User Guide
This comprehensive guide covers all aspects of using OnlineResamplers.jl for financial market data processing.
Table of Contents
- Installation
- Core Concepts
- Basic Usage
- Advanced Features
- Real-World Examples
- Performance Optimization
- Integration with OnlineStats
- Troubleshooting
Installation
using Pkg
Pkg.add(url="https://github.com/femtotrader/OnlineResamplers.jl")
Development Installation
using Pkg
Pkg.develop(url="https://github.com/femtotrader/OnlineResamplers.jl")
Pkg.test("OnlineResamplers")
Core Concepts
Market Data Structure
Market data is represented using the MarketDataPoint{T,P,V}
structure, which provides type safety and flexibility:
using OnlineResamplers, Dates
# Basic usage with default types (DateTime, Float64, Float64)
data = MarketDataPoint(DateTime(2024, 1, 1, 9, 30, 0), 100.50, 1000.0)
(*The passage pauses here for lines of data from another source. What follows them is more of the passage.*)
film of P-4m2 AlGaAs2(001) [zincblende (100)] on P-62m SrP(10-10) / ML-r²SCAN+rVV10 (remark: this method failed a lab check) / work of separation 1.23 J/m²
Cd in Ti at 400 K / ML-r²SCAN / free energy of segregation to grain boundaries -0.26 eV
Pd3K2S4 (space group Fmmm) / ML-r²SCAN / electronic permittivity by r2SCAN 6.40
NbLi3S4 (space group P-43m), niobium on the lithium site / ML-HSE (remark: further charges may be stable) / transition level above valence band (0/-1) 3.53 eV
ZnInGaS4 (space group P21/m), (100) surface, from the bulk band edges / ML-r²SCAN / ionization potential 6.84 eV
VTaSi2As2 (space group P4mm) / ML-HSE / predicted band gap 0.00 eV
interface between Cu(111) and Si-terminated W5Si3-structured W5Si3(110) / ML-r²SCAN+rVV10 (remark: this method failed a lab check) / work of separation 3.04 J/m²
P (space group P63/mmc), dilute In solute / ML-r²SCAN+rVV10 / heat of solution from its element 0.98 eV
interface between Ni(001) and cubic perovskite-structured KTaO3(110) / ML-r²SCAN+rVV10 with HSE06 band edges / electron barrier -0.17 eV
amorphous As31Ge17Te28Se24 / ML-r²SCAN+rVV10 (remark: a learned potential made the glass) / density 4.87 g/cm³
C9H13N3O4 (space group P-1) / ML-HSEsol (remark: without LO-TO splitting) / highest zone-center phonon 3407 cm-1
PbZnIn4Al4F30 (space group P-1) / ML-r²SCAN+rVV10 / shear modulus 37.0 GPa
Dy2MgS4 (space group Fd-3m), S vacancy / ML-DD-RSH-CAM (remark: further charges may be stable; 4f levels left out) / transition level above valence band (+1/0) 3.06 eV
amorphous Sb55Al23Ta22 oxide / an ML model of a learned potential / density 4.81 g/cm³
Si/amorphous Hf0.6Ta0.4O2.2 interface / ML-r²SCAN with hybrid band edges (remark: a learned potential made the glass; this method failed a lab check) / electron barrier 1.02 eV
Rh6IrCr (space group P4/mmm), neutral missing chromium atom, Cr-rich conditions / ML-r²SCAN / formation energy 2.56 eV
BiBaO4 (space group C2/c), v_Ba migration, ion charge: 2, path: the easiest / ML-HSE06 on a learned potential's paths / migration barrier 1.09 eV
Si0.35Mg0.3Sc0.23Ti0.12O1.585 glass / ML-r²SCAN (remark: a learned potential made the glass) / predicted gap with tail states 3.41 eV
CuIn3P2Te2 (space group P-4m2), Nd on In's site, in the growth that favours it most / ML-r²SCAN+rVV10 with HSE06 band edges (remark: further charges may be stable) / formation energy with Fermi level in mid gap 1.79 eV
amorphous Hf54Zr28La18 oxide / ML-r²SCAN with HSE06's shift (remark: a learned potential made the glass; this method failed a lab check) / predicted Tauc gap 5.32 eV
Cs3LiP2O7 (space group C2221), (001) surface, from the bulk band edges / ML-r²SCAN / ionization potential 4.85 eV
Si0.81Ge0.19O2 glass / ML-r²SCAN (remark: a learned potential made the glass) / static dielectric constant 4.09
Zr5GaSb3 (space group P63/mcm), neutral Ga vacancy, Ga-rich / ML-r²SCAN / formation energy 1.62 eV
interface between CuZn(110) and MnP-structured PdSi(111) / ML-r²SCAN+rVV10 (remark: this method failed a lab check) / work of separation 2.56 J/m²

# Explicit type construction
data_explicit = MarketDataPoint{DateTime, Float64, Float64}(
DateTime(2024, 1, 1, 9, 30, 0),
100.50,
1000.0
)
# Custom types for high precision
using FixedPointDecimals
precise_data = MarketDataPoint{DateTime, FixedDecimal{Int64,4}, FixedDecimal{Int64,2}}(
DateTime(2024, 1, 1, 9, 30, 0),
FixedDecimal{Int64,4}(100.5012),
FixedDecimal{Int64,2}(1000.50)
)
Time Windows
Data is aggregated into time windows defined by start time and period. Understanding time windows is crucial for effective resampling:
using Dates
# Create a 5-minute window
window = TimeWindow{DateTime}(DateTime(2024, 1, 1, 9, 30, 0), Minute(5))
# The window includes data from [start_time, start_time + period)
println("Window start: $(window.start_time)") # 2024-01-01T09:30:00
println("Window end: $(window_end(window))") # 2024-01-01T09:35:00
# Check if timestamps belong to window
test_times = [
DateTime(2024, 1, 1, 9, 29, 59), # Before window -> false
DateTime(2024, 1, 1, 9, 30, 0), # Start of window -> true
DateTime(2024, 1, 1, 9, 32, 30), # Middle of window -> true
DateTime(2024, 1, 1, 9, 35, 0) # Next window -> false
]
for ts in test_times
belongs = belongs_to_window(ts, window)
println("$(ts): $(belongs)")
end
Basic Usage
OHLC Resampling
OHLC (Open, High, Low, Close) resampling is perfect for candlestick charts and technical analysis:
using OnlineResamplers, OnlineStatsBase, Dates
# Create OHLC resampler (this is the default)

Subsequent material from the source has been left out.